Asia was the outlier, declining 3.7% quarter-on-quarter as increased cybercrime activity offset otherwise favourable development. Other markets, mainly Africa, grew 14.2%.
Operator Implications From Evolution’s Q2 Report
For platform managers and content directors, the signal is where Evolution is putting its studio capacity and exclusive content. The Hasbro partnership is now producing beyond the flagship Monopoly title, with Monopoly Roulette and Monopoly Roll’em added during the quarter. Ice Fishing continues to travel across regulated markets. Operators weighing content roadmaps should note that regulated-market revenue now represents 49% of the total, up steadily through recent quarters.
The Caveats Worth Naming
Two overhangs closed or narrowed this quarter. Evolution settled the UK Gambling Commission review for GBP 4.75 million, concluding an 18-month process tied to content appearing on six unlicensed sites, with no broader pattern found. Separately, the closing period on the Galaxy Gaming acquisition expired today, allowing either party to terminate. Management stated the outcome carries no material impact on the business or US operations.
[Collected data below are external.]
Simulation summary

| Compound | Symmetry | System | measured | Method | Remark | Calculated band gap [eV] |
|---|---|---|---|---|---|---|
| PbSnMgTe3 | Imm2 | - | - | BLYP | doubtful: the gap is so narrow that the bands may be crossed or inverted | 0.1 |
| Cr2C | No. 140 | on the lattice of Cr2B | - | r2SCAN | - | 0.0 |
| W3MoSe4Te4 | Pm | -3% biaxial strain in the (001) plane | - | r2SCAN+D3(BJ) | - | 0.0 |
| CsRb2ReO4 | No. 121 | - | - | HSE06 | - | 2.9 |
| Sr2IrPt3In4 | No. 115 | on the lattice of Sr2IrPt3Al4 | - | HSE06 | - | 0.0 |
| MnNi7 | Cmmm | on the lattice of MnPd7 | - | r2SCAN | - | 0.0 |
| AgSb2Br12 | No. 2 | +2.4% biaxial strain in the (001) plane, other dimensions held | - | HISS | - | 0.0 |
| ErPdSb | No. 216 | - | band gap = 0.28 eV (polycrystal, Arrhenius slope of high-temperature resistivity) | r2SCAN | - | 0.0 |
| ordered Cd2Ge0.5Si0.5O4 | No. 10 | on the lattice of Cd4SnSiO8 | - | GW (G₀W₀@r2SCAN) | - | 1.7 |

Future Outlook for Evolution After Q2 2026
The next six to twelve months hinge on three questions. Can Europe convert one quarter of recovery into a trend. Can Asia be stabilised against persistent volatility. And will the Galaxy Gaming deal resolve cleanly. With a EUR 303.2 million buyback executed in the half and cash equivalents at EUR 1,153.5 million, capital return remains a lever. The Q3 report on 23 October will show whether the constant-currency momentum holds once currency noise fades.